We appreciate that the use of technology can save both litigants and attorneys time and money, and we do not, of course, mean to suggest that the use of databases or even certain automated communications between counsel and client are presumptively unreasonable. However, Rule 11 requires more than a rubber-stamping of the results of an automated process by a person who happens to be a lawyer. Where a lawyer systematically fails to take any responsibility for seeking adequate information from her client, makes representations without any factual basis because they are included in a "form pleading" she has been trained to fill out, and ignores obvious indications that her information may be incorrect, she cannot be said to have made reasonable inquiry. Therefore, we find that the bankruptcy court did not abuse its discretion in imposing sanctions on the creditor's attorney and law firm.
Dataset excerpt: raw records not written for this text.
Computed values

According to PET-OMAD-S (machine-learned potential), CaRh3SiGe in P-6m2 has a lowest q = 0 optical phonon frequency ν_opt (minus sign if imaginary) of 82.35 1/cm.

At the DFT-PBEsol level, Ag2GeS3 in Imm2 (remark: doubtful: it relaxed to a cell whose proportions differ from the given one's by over 8%) shows a N(E) within ~0.4 eV of EF of 0.131 states/eV per atom.

At the BLYP level, ScCoIr2B2 in Cccm ((010)-plane biaxial strain: -1%) shows a N(E) within ~0.4 eV of EF of 0.468 states/eV per atom.

According to PET-MAD-S 1.6 (machine-learned potential), CaAuN in P42/mmc (remark: without LO-TO splitting) has a highest-frequency Γ mode without LO–TO splitting of 754 1/cm.

At the DFT-r2SCAN level, TaNb2Cr2Mo in Cmmm ((010)-plane biaxial strain: -1.2%) shows a lowest q = 0 optical phonon frequency ν_opt (minus sign if imaginary) of 76.72 1/cm.

At the SOGGA11 level, delta′-Ti2N ((100)-plane biaxial strain: -1%) shows a cell volume per atom of 12.7 Å³/atom. Measurements on unstrained Ti2N (I41/amd) find a volume of 12.58 Å³/atom (diffraction).

At the DFT-PBEsol level, rock-salt SrO in Fm-3m (at 12 GPa) shows a cell volume per atom of 15.3 Å³/atom. In the lab, SrO (Fm-3m) at ambient pressure shows a volume of 17.01 Å³/atom (diffraction).

According to PET-MAD-S 1.6 (machine-learned potential), Na2Tl2Se5S in Cm (remark: doubtful: it relaxed to a cell whose proportions differ from the given one's by over 8%) has a θD from the mean sound velocity of 148.8 K.

According to DFT (LDA), NbMo in Imma has a cell volume per atom of 15.9 Å³/atom.

According to DFT-r2SCAN, RbLi5H4At2 in C222 (remark: without LO-TO splitting) has a highest-frequency Γ mode without LO–TO splitting of 894 1/cm.

According to PET-MAD-S 1.6 (machine-learned potential), Cu2CdGeSSe3 in Cm (at 1 GPa) has a cell volume per atom of 21.9 Å³/atom.

According to DFT (LDA), LuAlCO in P63mc has a calculated band-gap energy of 1.27 eV.

At the r2SCAN+rVV10 level, MAX-phase Zr2InN shows a ΔHf of -1.28 eV atom⁻¹.

At the HISS level, TaV3Ge2C2 in P3m1 shows a calculated band-gap energy of 0.00 eV.

According to DFT-r2SCAN, W5Mo3 in P-4m2 has a cell length a of 5.052 Å, a lattice parameter c of 5.028 Å, a density of 15.62 g cm⁻³ and a mean NN distance of 2.594 Å.

At the DFT-r2SCAN level, YLuO4 in C2/m shows an average high-frequency dielectric constant of 3.923 and an isotropically averaged refractive index n(λ → ∞) of 1.981.

According to DFT-PBEsol, Ti8Fe3Ni in P422 has a ΔHf of -0.23 eV atom⁻¹.

According to DFT-PBEsol, Li2Mg2AsP in P-4m2 (1 + 1 superlattice) has an electron effective mass m* of 0.29 m_0.

According to DFT-r2SCAN, Fe5NiGa2 in I4/mmm ((100) biaxial strain, ε∥ = -3%, ε⊥ = 0) has a mean NN distance of 2.445 Å, a shortest bond length from Ni to its first coordination sphere of 2.445 Å and a maximum distance from Ni to its first-shell neighbors of 2.535 Å.

According to DFT-r2SCAN, Sc2ZrIn in Pmmm has a Fermi velocity averaged over the Fermi surface of 2.426 10⁵ m/s, an unscreened plasma energy averaged over polarisation directions of 2.974 eV and a ⟨ρλ⟩ (orientational average) of 17.83 10⁻¹⁶ Ω m².

According to r2SCAN+D3(BJ)-ATM, MgZrAu2Si2 in P-6m2 has a ΔHf of -0.59 eV atom⁻¹.

At the PET-OMAD-S (machine-learned potential) level, In2Al2PAs3 in P-4m2 shows a Hill shear modulus of 30.44 GPa, a Hill Young's modulus EH of 78.55 GPa, an elastic stiffness coefficient c11 of 110.3 GPa, an elastic stiffness coefficient c12 of 27.83 GPa, an elastic stiffness coefficient c13 of 49.09 GPa and an elastic stiffness coefficient c33 of 89.31 GPa.

According to PET-MAD-S 1.6 (machine-learned potential), In5GaAs3Bi3 in P3m1 has an elastic stiffness coefficient c44 of 19.14 GPa, a ν_VRH of 0.300, a longitudinal acoustic velocity (polycrystalline average) of 3.319 km s⁻¹, a speed of sound (shear waves, polycrystal) of 1.774 km s⁻¹ and a θD from the mean sound velocity of 185.4 K.

According to DFT-HSE06, InGa2Al3As6 in P3m1 ((0001)-plane biaxial strain: +4.5%) has a cell length a of 4.239 Å, a lattice parameter c of 19.71 Å, a density of 4.248 g cm⁻³, a mean NN distance of 2.496 Å, a shortest bond length from Ga to its first coordination sphere of 2.483 Å and a maximum distance from Ga to its first-shell neighbors of 2.564 Å.

According to PET-MAD-S 1.6 (machine-learned potential), SrPb2Te3 in P-3m1 has a lowest q = 0 optical phonon frequency ν_opt (minus sign if imaginary) of 40.46 1/cm, a κl,avg (300 K) of 0.921 W/mK, a phonon thermal conductivity perpendicular to the c-axis at 300 K of 0.915 W/mK, a phonon thermal conductivity along the c-axis at 300 K of 0.935 W/mK and an orientation-averaged phonon thermal conductivity at 300 K for isotopically pure material of 0.923 W/mK.

According to DFT (LDA), Ag2Sc2S3Se in C2 ((001) biaxial strain, ε∥ = +2%, ε⊥ = 0) has a calculated band-gap energy of 1.66 eV.

According to DFT-PBEsol, Pb2Sn2S3Se in R-3m (-4.5% uniaxial strain along [0001], other dimensions held) (remark: without LO-TO splitting) has a highest-frequency Γ mode without LO–TO splitting of 240 1/cm.

At the SOGGA11 level, CeCoGe3 in Fmm2 shows a calculated band-gap energy of 0.00 eV. Experiment gives CeCoGe3 (BaNiSn3 type, I4mm) a band gap of 0 eV (a metal, no gap).

At the DFT-PBEsol level, MgGa4O7 in C2/c (at 3 GPa) (remark: without LO-TO splitting) shows a highest-frequency Γ mode without LO–TO splitting of 788 1/cm.

According to DFT-HSE06, NiSn in P63/mmc (uniaxial strain ε = +1.5% along [0001]) (remark: without LO-TO splitting) has a highest-frequency Γ mode without LO–TO splitting of 251 1/cm.

At the DFT-HSE06 level, Mg5HgO6 in P4/mmm shows a calculated band-gap energy of 0.00 eV.

According to DFT-PBEsol, LiZnAs in P63/mmc (remark: without LO-TO splitting) has a highest-frequency Γ mode without LO–TO splitting of 311 1/cm.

There is a similar duty of inquiry by attorneys under Pa. R.Civ. P. 1023.1, which says that

(a) Rules 1023.1 through 1023.4 do not apply to disclosures and discovery requests, responses, objections and discovery motions that are subject to the provisions of general rules.

(b) Every pleading, written motion, and other paper directed to the court shall be signed by at least one attorney of record in the attorney’s individual name, or, if the party is not represented by an attorney, shall be signed by the party. This rule shall not be construed to suspend or modify the provisions of Rule 1024 or Rule 1029(e).

(c) The signature of an attorney or pro se party constitutes a certificate that the signatory has read the pleading, motion, or other paper. By signing, filing, submitting, or later advocating such a document, the attorney or pro se party certifies that, to the best of that person’s knowledge, information and belief, formed after an inquiry reasonable under the circumstances,

(1) it is not being presented for any improper purpose, such as to harass or to cause unnecessary delay or needless increase in the cost of litigation,

(2) the claims, defenses, and other legal contentions therein are warranted by existing law or by a nonfrivolous argument for the extension, modification or reversal of existing law or the establishment of new law,

(3) the factual allegations have evidentiary support or, if specifically so identified, are likely to have evidentiary support after a reasonable opportunity for further investigation or discovery; and

(4) the denials of factual allegations are warranted on the evidence or, if specifically so identified, are reasonably based on a lack of information or belief.

[emphasis added]

(d) If, after notice and a reasonable opportunity to respond, the court determines that subdivision (c) has been violated, the court may, subject to the conditions stated in Rules 1023.2 through 1023.4, impose an appropriate sanction upon any attorneys, law firms and parties that have violated subdivision (c) or are responsible for the violation.